Find the line with "F -3.81 -2.915 7.085" in the records below. Copy it and every line after it, up to and including the line with "5.4335 0.0249 -5.1506".

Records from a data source
--- START ---
Relaxed structures: KN2O2SF5

In KN2O2SF5, one S atom in 4 was replaced by P, Cl or Se. All runs used one cell of 44 atoms, in which the atoms and the lattice relaxed.

KN2O2SF5 (P21/m), relaxed in HSE06+D3(BJ):
{"group": "P2_1/m", "cell": {"a": 5.158, "b": 5.413, "c": 10.614, "beta": 101.55}, "sites": [["F", "2e", 0.3247, 0.75, 0.5269], ["F", "4f", 0.1048, 0.5434, 0.6491], ["F", "4f", 0.452, 0.0395, 0.3113], ["K", "2e", 0.0426, 0.75, 0.1507], ["N", "2e", 0.3045, 0.75, 0.832], ["N", "2e", 0.483, 0.25, 0.0775], ["O", "2e", 0.2528, 0.25, 0.0954], ["O", "2e", 0.4758, 0.75, 0.0336], ["S", "2e", 0.3288, 0.75, 0.6762]]}

P substituting for S in KN2O2SF5 (P21/m), 1 in 4, spin-polarized, relaxed in r2SCAN+D3(BJ):
44
Lattice="-5.1369 5.4012 0.0208 -5.1369 -5.4012 0.0208 3.0017 0 10.337" pbc="T T T"
O -7.875 1.35 0.382
O -2.798 1.35 0.52
N -2.838 -1.357 0.794
N -7.975 -1.344 0.815
O -4.073 -1.376 0.979
O -4.073 4.077 0.979
N -1.918 -1.355 1.738
K -5.316 1.35 1.666
K -5.144 -4.051 1.762
N -7.055 -1.346 1.758
F -3.493 -2.504 3.244
F -3.516 -0.199 3.214
F -3.516 2.899 3.214
F -8.63 -0.197 3.264
S -7.528 -1.363 3.394
S -2.391 -1.337 3.373
F -6.434 -2.501 3.674
F -1.274 -2.453 3.676
F -6.411 -0.248 3.697
F -1.297 -0.199 3.653
F -2.706 -1.325 4.927
F -2.706 4.025 4.927
F -4.704 -4.051 5.286
F -4.538 1.35 5.415
F -5.961 0.225 6.68
F -5.961 2.475 6.68
F -0.912 0.221 6.771
P 0.219 1.35 6.816
F -0.912 2.48 6.771
S -4.854 1.35 6.973
F -3.81 -2.915 7.085
F -3.747 0.2 7.121
F 1.327 0.215 7.064
F -3.747 2.501 7.121
N -5.331 1.35 8.609
K -2.058 -1.459 8.693
N -0.037 1.35 8.715
K -2.058 4.159 8.693
O -3.175 1.35 9.373
O -3.171 -4.051 9.589
N -4.413 1.35 9.554
N 0.721 1.35 9.716
O -4.517 -1.366 9.985
O 0.62 -1.335 9.965

P substituting for S in KN2O2SF5 (P21/m), 1 in 4, spin-polarized, relaxed in rVV10:
44
Lattice="-5.1506 5.4335 0.0249 -5.1506 -5.4335 0.0249 3.002 0 10.4056" pbc="T T T"
O -7.912 1.358 0.423
O -2.792 1.358 0.513
N -8.007 -1.36 0.809
N -2.857 -1.356 0.784
O -4.109 -1.366 0.973
O -4.109 4.082 0.973
N -1.915 -1.353 1.732
K -5.323 1.358 1.709
K -5.156 -4.075 1.788
N -7.065 -1.364 1.757
F -3.537 -2.525 3.281
F -8.688 -0.191 3.305
F -3.549 -0.154 3.254
F -3.549 2.871 3.254
S -7.551 -1.383 3.438
S -2.4 -1.334 3.413
F -6.421 -2.543 3.717
F -6.41 -0.233 3.739
F -1.271 -0.174 3.692
F -6.41 2.949 3.739
F -2.716 -1.321 4.996
F -2.716 4.037 4.996
F -4.655 -4.075 5.333
F -4.573 1.358 5.429
F -0.874 -2.923 6.702
F -6.025 0.206 6.727
F -0.909 0.203 6.791
F -0.909 2.514 6.791
P 0.242 1.358 6.884
S -4.89 1.358 7.018
F 1.371 0.194 7.141
F -3.78 -2.911 7.166
F -3.752 0.176 7.165
F -3.752 2.54 7.165
K -2.069 -1.41 8.721
N -5.376 1.358 8.698
K -2.069 4.127 8.721
N -0.1 1.358 8.765
O -3.182 1.358 9.465
O -3.169 -4.075 9.646
N -4.439 1.358 9.644
N 0.707 1.358 9.723
O -4.535 -1.371 10.032
O 0.616 -1.346 10.007

P substituting for S in KN2O2SF5 (P21/m), 1 in 4, spin-polarized, relaxed in HSE06+D3(BJ):
44
Lattice="-5.1738 5.4983 0.0106 -5.1738 -5.4983 0.0106 3.0441 0 10.3605" pbc="T T T"
O -7.905 1.375 0.354
O -2.793 1.375 0.524
N -8.048 -1.364 0.801
N -2.874 -1.385 0.791
O -4.099 -1.405 0.98
O -4.099 4.155 0.98
K -5.338 1.375 1.631
N -7.138 -1.359 1.735
N -1.964 -1.39 1.725
K -5.146 -4.124 1.75
F -3.502 -2.519 3.246
F -3.52 -0.24 3.211
F -3.52 2.989 3.211
F -8.676 -0.231 3.256
S -7.579 -1.382 3.361
S -2.405 -1.367 3.351
F -6.488 -2.509 3.617
F -1.297 -2.476 3.635
F -6.47 -0.273 3.646
F -1.314 -0.24 3.606
F -2.687 -1.35 4.901
F -2.687 4.099 4.901
F -4.792 -4.124 5.297
F -4.573 1.375 5.44
F -5.965 0.258 6.715
F -5.965 2.491 6.715
F -0.897 0.25 6.842
P 0.229 1.375 6.839
F -0.897 2.499 6.842
S -4.864 1.375 6.993
F -3.834 -2.996 7.061
F -3.766 0.236 7.125
F 1.34 0.247 7.051
F -3.766 2.513 7.125
N -5.317 1.375 8.618
K -2.083 -1.523 8.73
N 0.042 1.375 8.747
K -2.083 4.273 8.73
O -3.185 1.375 9.374
O -3.165 -4.124 9.622
N -4.412 1.375 9.557
N 0.775 1.375 9.764
O -4.562 -1.392 10.001
O 0.612 -1.357 9.991

Cl substituting for S in KN2O2SF5 (P21/m), 1 in 4, spin-polarized, relaxed in r2SCAN+D3(BJ):
44
Lattice="-5.1055 5.3407 0.0334 -5.1055 -5.3407 0.0334 2.9604 0 10.7139" pbc="T T T"
O -7.963 1.335 0.316
O -2.68 1.335 0.752
N -2.806 -1.366 0.881
N -7.911 -1.305 0.915
O -4.044 -1.361 1.046
O -4.044 4.032 1.046
K -5.17 -4.006 1.721
K -5.312 1.335 1.678
N -1.903 -1.404 1.842
N -7.008 -1.267 1.876
F -3.516 -2.499 3.347
F -3.504 -0.194 3.281
F -3.504 2.864 3.281
F -8.622 -0.171 3.38
S -7.5 -1.33 3.5
S -2.395 -1.341 3.467
F -1.289 -0.207 3.738
F -6.394 -2.463 3.772
F -6.402 -0.207 3.837
F -6.402 2.877 3.837
F -2.724 -1.298 5.019
F -2.724 3.968 5.019
F -4.576 -4.006 5.498
F -4.415 1.335 5.745
F -0.905 0.127 6.801
F -0.905 2.543 6.801
F -5.893 0.208 6.945
F -5.893 2.463 6.945
Cl 0.278 1.335 7.065
F -3.617 -2.772 7.187
F 1.488 0.101 7.154
S -4.805 1.335 7.287
F -3.699 0.184 7.487
F -3.699 2.486 7.487
N -5.36 1.335 8.9
K -2.039 -1.461 9.132
K -2.039 4.131 9.132
N -0.384 1.335 9.407
O -3.246 1.335 9.762
O -3.335 -4.006 9.883
N -4.486 1.335 9.891
N 0.564 1.335 10.235
O 0.634 -1.346 10.441
O -4.471 -1.324 10.474

Cl substituting for S in KN2O2SF5 (P21/m), 1 in 4, spin-polarized, relaxed in rVV10:
44
Lattice="-5.1541 5.4259 0.0275 -5.1541 -5.4259 0.0275 3.0004 0 10.5948" pbc="T T T"
O -7.963 1.356 0.4
O -2.753 1.356 0.654
N -2.843 -1.367 0.817
N -7.997 -1.346 0.844
O -4.097 -1.373 0.996
O -4.097 4.086 0.996
K -5.36 1.356 1.726
K -5.168 -4.069 1.77
N -1.908 -1.375 1.772
N -7.063 -1.338 1.799
F -3.542 -2.533 3.316
F -8.696 -0.18 3.343
F -3.554 -0.159 3.273
F -3.554 2.872 3.273
S -2.405 -1.336 3.449
S -7.559 -1.377 3.477
F -6.432 -2.542 3.749
F -1.277 -0.171 3.721
F -6.419 -0.23 3.795
F -6.419 2.943 3.795
F -2.731 -1.31 5.028
F -2.731 4.023 5.028
F -4.586 -4.069 5.31
F -4.54 1.356 5.595
F -0.855 -2.916 6.845
F -0.978 0.099 6.811
F -0.978 2.614 6.811
F -6.01 0.203 6.872
Cl 0.265 1.356 7.035
F -3.652 -2.771 7.241
F 1.502 0.058 7.213
S -4.883 1.356 7.18
F -3.745 0.175 7.346
F -3.745 2.538 7.346
K -2.046 -1.401 8.942
N -5.398 1.356 8.855
K -2.046 4.114 8.942
N -0.308 1.356 9.171
O -3.217 1.356 9.653
O -3.274 -4.069 9.777
N -4.474 1.356 9.818
N 0.64 1.356 10.019
O 0.638 -1.349 10.233
O -4.516 -1.364 10.261

Cl substituting for S in KN2O2SF5 (P21/m), 1 in 4, spin-polarized, relaxed in HSE06+D3(BJ):
44
Lattice="-5.1187 5.3995 0.0748 -5.1187 -5.3995 0.0748 2.8831 0 10.9814" pbc="T T T"
O -8.068 1.35 0.343
O -2.699 1.35 0.778
N -2.845 -1.394 0.964
N -7.964 -1.306 1.039
O -4.071 -1.39 1.14
O -4.071 4.089 1.14
K -5.315 1.35 1.732
K -5.229 -4.05 1.771
N -1.947 -1.441 1.912
N -7.066 -1.259 1.986
F -3.519 -2.522 3.432
F -3.5 -0.241 3.371
F -3.5 2.941 3.371
S -2.402 -1.38 3.53
F -8.637 -0.178 3.507
S -7.521 -1.32 3.605
F -1.298 -0.259 3.78
F -6.417 -2.441 3.855
F -6.43 -0.202 3.917
F -6.43 2.902 3.917
F -2.697 -1.338 5.08
F -2.697 4.038 5.08
F -4.623 -4.05 5.673
F -4.421 1.35 6.097
F -0.89 0.176 6.884
F -0.89 2.524 6.884
F -5.918 0.23 7.246
F 1.443 0.152 7.218
Cl 0.257 1.35 7.158
F -5.918 2.47 7.246
F -3.676 -2.852 7.293
S -4.853 1.35 7.617
F -3.76 0.211 7.847
F -3.76 2.489 7.847
N -5.45 1.35 9.196
K -2.192 -1.578 9.526
K -2.192 4.278 9.526
N -0.521 1.35 9.714
O -3.399 1.35 10.137
O -3.499 -4.05 10.188
N -4.629 1.35 10.217
N 0.424 1.35 10.527
O 0.497 -1.369 10.795
O -4.622 -1.331 10.87

Se substituting for S in KN2O2SF5 (P21/m), 1 in 4, relaxed in r2SCAN+D3(BJ) (doubtful):
44
Lattice="-5.1598 5.3736 0.0136 -5.1598 -5.3736 0.0136 3.0299 0 10.4095" pbc="T T T"
O -7.957 1.343 0.383
O -2.759 1.343 0.486
N -7.993 -1.342 0.813
N -2.833 -1.345 0.8
O -4.068 -1.347 0.986
O -4.068 4.034 0.986
K -5.308 1.343 1.629
K -5.225 -4.03 1.658
N -1.914 -1.35 1.744
N -7.074 -1.337 1.758
F -3.505 -2.492 3.235
F -8.665 -0.194 3.249
F -3.505 -0.186 3.223
F -3.505 2.873 3.223
S -7.552 -1.349 3.391
S -2.393 -1.338 3.377
F -6.447 -2.477 3.678
F -6.446 -0.223 3.691
F -1.287 -0.21 3.664
F -6.446 2.909 3.691
F -2.711 -1.33 4.93
F -2.711 4.017 4.93
F -4.584 -4.03 5.362
F -4.563 1.343 5.489
F -0.831 -2.904 6.733
F -0.939 0.122 6.72
F -5.991 0.217 6.747
F -0.939 2.565 6.72
S -4.889 1.343 7.046
Se 0.265 1.343 7.033
F 1.477 0.083 7.143
F -3.683 -2.769 7.157
F -3.779 0.193 7.199
F -3.779 2.494 7.199
N -5.377 1.343 8.679
K -2.023 -1.367 8.82
N -0.26 1.343 8.819
K -2.023 4.054 8.82
O -3.227 1.343 9.45
O -3.242 -4.03 9.494
N -4.464 1.343 9.628
N 0.699 1.343 9.724
O 0.655 -1.336 10.044
O -4.505 -1.351 10.057

Se substituting for S in KN2O2SF5 (P21/m), 1 in 4, relaxed in rVV10:
44
Lattice="-5.18 5.4337 0.0134 -5.18 -5.4337 0.0134 3.0425 0 10.4942" pbc="T T T"
O -7.964 1.358 0.415
O -2.765 1.358 0.544
N -8.046 -1.356 0.798
N -2.866 -1.361 0.785
O -4.119 -1.367 0.979
O -4.119 4.084 0.979
K -5.208 -4.075 1.708
N -7.102 -1.354 1.742
N -1.922 -1.362 1.729
K -5.332 1.358 1.68
F -3.545 -2.536 3.277
F -8.725 -0.18 3.29
F -3.552 -0.162 3.255
F -3.552 2.879 3.255
S -7.584 -1.373 3.422
S -2.404 -1.344 3.409
F -6.45 -2.534 3.698
F -6.443 -0.221 3.721
F -1.27 -0.183 3.684
F -6.443 2.938 3.721
F -2.716 -1.331 4.992
F -2.716 4.048 4.992
F -4.614 -4.075 5.345
F -4.585 1.358 5.506
F -0.856 -2.921 6.791
F -0.981 0.092 6.775
F -6.036 0.204 6.804
F -0.981 2.624 6.775
S -4.903 1.358 7.097
Se 0.27 1.358 7.061
F -3.658 -2.768 7.191
F 1.522 0.051 7.178
F -3.763 0.176 7.243
F -3.763 2.541 7.243
N -5.393 1.358 8.777
K -2.047 -1.385 8.862
K -2.047 4.102 8.862
N -0.259 1.358 8.959
O -3.199 1.358 9.537
O -3.225 -4.075 9.608
N -4.453 1.358 9.725
N 0.72 1.358 9.844
O -4.538 -1.368 10.108
O 0.642 -1.349 10.095

Se substituting for S in KN2O2SF5 (P21/m), 1 in 4, relaxed in HSE06+D3(BJ):
44
Lattice="-5.1846 5.4493 0.009 -5.1846 -5.4493 0.009 3.0539 0 10.4486" pbc="T T T"
O -7.979 1.362 0.357
O -2.755 1.362 0.463
N -8.037 -1.36 0.816
N -2.852 -1.365 0.807
O -4.078 -1.367 0.992
O -4.078 4.092 0.992
K -5.234 -4.087 1.627
K -5.318 1.362 1.597
N -1.947 -1.371 1.745
N -7.131 -1.354 1.754
F -3.505 -2.499 3.244
F -3.504 -0.219 3.229
F -3.504 2.943 3.229
F -8.69 -0.226 3.253
S -7.585 -1.367 3.377
S -2.4 -1.358 3.368
F -6.486 -2.486 3.646
F -1.301 -0.238 3.637
F -1.301 -2.475 3.653
F -6.486 -0.25 3.662
F -2.694 -1.348 4.917
F -2.694 4.072 4.917
F -4.619 -4.087 5.416
F -4.606 1.362 5.533
F -6.004 0.245 6.8
F -0.918 0.151 6.78
F -6.004 2.48 6.8
F -0.918 2.574 6.78
S -4.909 1.362 7.084
Se 0.275 1.362 7.084
F -3.708 -2.841 7.187
F 1.477 0.116 7.178
F -3.806 0.224 7.222
F -3.806 2.5 7.222
N -5.372 1.362 8.707
N -0.23 1.362 8.843
K -2.042 -1.383 8.879
K -2.042 4.108 8.879
O -3.26 -4.087 9.516
O -3.246 1.362 9.471
N -4.472 1.362 9.65
N 0.716 1.362 9.749
O -4.536 -1.37 10.106
O 0.649 -1.355 10.097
--- END ---
Solved exercise
F -3.81 -2.915 7.085
F -3.747 0.2 7.121
F 1.327 0.215 7.064
F -3.747 2.501 7.121
N -5.331 1.35 8.609
K -2.058 -1.459 8.693
N -0.037 1.35 8.715
K -2.058 4.159 8.693
O -3.175 1.35 9.373
O -3.171 -4.051 9.589
N -4.413 1.35 9.554
N 0.721 1.35 9.716
O -4.517 -1.366 9.985
O 0.62 -1.335 9.965

P substituting for S in KN2O2SF5 (P21/m), 1 in 4, spin-polarized, relaxed in rVV10:
44
Lattice="-5.1506 5.4335 0.0249 -5.1506 -5.4335 0.0249 3.002 0 10.4056" pbc="T T T"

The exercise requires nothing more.